Sri Lanka’s unprecedented anti-government protests that removed the influential Rajapaksa family from power for mishandling the country’s worst economic crisis formally ended after 123 days on Tuesday, even as the demonstrators vowed that their campaign for a ”system change” continue.
The protesters left the main anti-government protest camp at Galle Face promenade where they had been staging sit-ins since April 9, branding it as the ‘Gota go home village’ (Rajapaksa go home).
The protesters came under pressure to quit the site after former prime minister Ranil Wickremesinghe was elected as the new president. After the appointment of Wickremesinghe as Rajapaksa’s successor, the protesters were forcibly evicted from the presidential secretariat and the gate on Jul 22, drawing widespread international condemnation.

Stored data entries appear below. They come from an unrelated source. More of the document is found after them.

Relaxed structures from a DFT study of an O vacancy in a stack of amorphous Al2O3 between TaN(001) electrodes with 4.8 more O per nm²

They can include metastable forms and reference structures, such as a clean host or a free molecule. Learned potentials proposed many of the starting structures, and made any amorphous part.

A periodic cell (Al74N65O122Ta65), relaxed in r2SCAN:
326
Lattice="11.2093 0 0 0 11.2093 0 0.498 0.6534 28.3626" pbc="T T T"
N 8.307 6.119 0.036
N 5.562 7.931 0.036
N 0.68 0.154 0.091
Ta 2.88 0.56 0.103
N 9.199 1.946 0.125
N 2.361 2.767 0.097
N 6.677 3.657 0.085
N 10.831 4.51 0.068
N 3.897 5.358 0.064
Ta 7.751 8.346 0.094
Ta 0.983 9.141 0.091
N 3.136 9.631 0.076
Ta 5.306 10.137 0.122
N 7.51 10.594 0.098
Ta 9.705 10.96 0.188
N 4.567 3.12 2.023
N 5.957 5.823 2.013
Ta 1.306 7.204 1.996
Ta 4.902 0.915 2.119
N 0.307 2.339 2.09
N 1.729 5.027 2.083
Ta 0.372 0.218 2.203
N 2.66 0.661 2.228
N 7.069 1.521 2.19
Ta 8.149 6.222 2.23
N 10.379 6.631 2.241
N 3.542 7.475 2.237
Ta 5.821 7.942 2.168
Ta 10.117 8.868 2.153
Ta 7.246 10.466 2.223
Ta 9.314 1.913 2.303
Ta 2.409 2.905 2.291
Ta 6.572 3.794 2.272
N 8.729 4.07 2.269
Ta 10.905 4.372 2.279
Ta 3.871 5.25 2.261
N 8.013 8.405 2.347
Ta 3.036 9.595 2.252
N 0.958 9.357 2.409
N 5.126 9.95 2.428
N 9.418 10.942 2.392
Ta 4.28 3.232 4.246
Ta 2.691 0.748 4.309
Ta 11.207 2.299 4.306
Ta 1.859 4.86 4.328
Ta 6.204 5.747 4.259
N 1.386 6.991 4.254
N 4.803 1.047 4.449
N 6.453 3.501 4.424
N 10.786 4.508 4.41
N 5.593 7.873 4.41
N 10.004 8.854 4.421
N 3.191 9.837 4.422
N 7.583 10.484 4.376
N 0.63 0.12 4.478
Ta 6.94 1.316 4.454
N 8.994 2.039 4.453
N 4.003 5.454 4.459
N 8.352 6.363 4.459
Ta 3.42 7.621 4.509
Ta 7.698 8.395 4.472
Ta 9.68 11.094 4.534
N 2.125 2.763 4.583
Ta 8.546 4.207 4.57
Ta 10.5 6.712 4.619
Ta 1.065 9.148 4.609
Ta 5.362 10.087 4.609
N 4.481 3.176 6.46
Ta 7.193 10.505 6.547
N 7.043 1.534 6.566
Ta 9.283 1.743 6.621
N 11.321 2.48 6.56
Ta 6.641 3.773 6.575
Ta 10.859 4.624 6.58
N 1.759 5.016 6.562
Ta 3.897 5.169 6.648
N 6.006 5.847 6.563
Ta 8.15 6.067 6.646
Ta 1.194 7.129 6.581
Ta 10.107 8.725 6.604
Ta 2.98 9.57 6.571
N 9.387 10.768 6.644
Ta 0.353 0.268 6.701
N 2.609 0.606 6.657
N 8.818 3.917 6.695
N 3.438 7.4 6.696
Ta 5.619 8.02 6.666
N 7.85 8.339 6.699
Ta 4.832 1.135 6.82
Ta 2.266 2.836 6.791
N 0.899 9.35 6.843
N 5.031 10.167 6.828
N 10.239 6.642 6.858
Ta 6.805 1.448 8.74
N 9.088 1.882 8.737
N 10.811 4.499 8.739
N 7.32 10.543 8.716
Ta 9.658 11.033 8.748
Ta 4.321 3.163 8.773
N 6.447 3.617 8.808
Ta 1.758 4.756 8.789
N 4.035 5.337 8.771
N 1.326 7.013 8.759
N 9.934 8.804 8.795
N 2.999 9.623 8.776
Ta 2.468 0.692 8.94
Ta 11.315 2.364 8.913
Ta 8.569 4.049 8.852
N 8.139 6.228 8.866
Ta 3.547 7.523 8.904
N 0.483 11.34 8.923
N 4.672 0.925 9
N 2.205 2.735 9.038
N 5.665 7.761 8.957
Ta 7.674 8.427 8.998
Ta 5.196 9.932 8.96
Ta 10.438 6.704 9.062

Relaxed surfaces of TaMoC (C2/m)

Miller indices refer to the conventional cell with roughly a = 10.9 Å, b = 3.1 Å, c = 5.4 Å, beta = 118.5°. A slab's termination, or an adsorbate's site, needn't be the most stable one. Unless it was free, the lattice is the bulk crystal's, which may come from another functional.

A (001) slab (6 C, 6 Mo and 6 Ta atoms), relaxed in r2SCAN:
18
Lattice="3.084 0 0 1.542 5.433 0 0 0 27.1784" pbc="T T F"
C 3.084 3.263 7.666
Mo 1.542 1.838 7.848
Ta 1.542 4.762 7.933
Ta 3.084 3.164 9.947
C 1.542 4.68 10.051
Mo 1.542 0.694 10.222
Mo 1.542 4.504 12.191
C 1.542 0.516 12.416
Ta 3.084 2.019 12.605
Ta 1.542 0.248 14.573
C 3.084 1.751 14.763
Mo 1.542 3.196 14.987
Mo 3.084 1.574 16.957
C 1.542 3.02 17.127
Ta 3.084 4.536 17.231
Ta 1.542 2.938 19.246
Mo 3.084 0.429 19.33
C 3.084 4.437 19.513

A (001) slab (6 C, 6 Mo and 6 Ta atoms), relaxed in r2SCAN:
18
Lattice="3.084 0 0 1.542 5.433 0 0 0 27.0997" pbc="T T F"
C 1.539 4.718 7.524
Ta 3.08 3.23 7.606
Mo 1.541 0.669 7.951
Mo 1.54 4.529 9.787
C 1.541 0.588 10.006
Ta 3.084 2.11 10.239
Ta 1.541 0.242 12.126
C 3.084 1.764 12.351
Mo 1.542 3.212 12.634
Mo 3.084 1.622 14.466
C 1.542 3.07 14.749
Ta 3.084 4.592 14.974
Ta 1.542 2.724 16.861
C 3.085 4.246 17.093
Mo 3.086 0.304 17.313
Mo 3.085 4.165 19.149
Ta 1.546 1.604 19.493
C 3.087 0.116 19.576

A (31-1) slab (10 C, 10 Mo and 10 Ta atoms), relaxed in r2SCAN:
30
Lattice="5.7252 0 0 -1.7593 5.932 0 0 0 24.6232" pbc="T T F"
C 0.681 2.557 7.539
C -0.22 5.513 7.588
Mo 5.487 0.673 7.693
Ta 4.545 3.571 7.715
Ta 1.641 4.477 7.849
Mo 2.458 1.498 7.944
Mo 0.616 2.57 9.837
Ta -0.342 5.474 9.895
C 2.438 1.46 9.997
C 1.549 4.466 9.972
Ta 4.344 0.443 10.107
Mo 3.364 3.376 10.185
Mo 1.456 4.426 12.117
Ta 2.243 1.407 12.172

A spate of arrests of activists have raised concern with the main Opposition and rights groups who have labelled the arrests as “state repression”.
The government defended the arrests, saying all those who were arrested either defied court orders or had forcibly entered the state buildings.
The police last week asked the protesters to leave the Galle Face site by August 5, but they defied the order and filed writ applications in the Appeal Court, claiming their right to protest.
However, when the protesters quit the Galle Face site it was announced that they had withdrawn the writ applications. The street protests already culminated last month.
Protesters in March began demonstrating against the powerful Rajapaksa family and demanded the resignation of the entire Rajapaksa family.
The massive protests led to the resignation of then-Prime Minister Mahinda Rajapaksa on May 9, and his brother, President Gotabaya Rajapaksa, who fled the country to the Maldives on July 13 and resigned the following day from Singapore after demonstrators stormed his official home and occupied several key government buildings.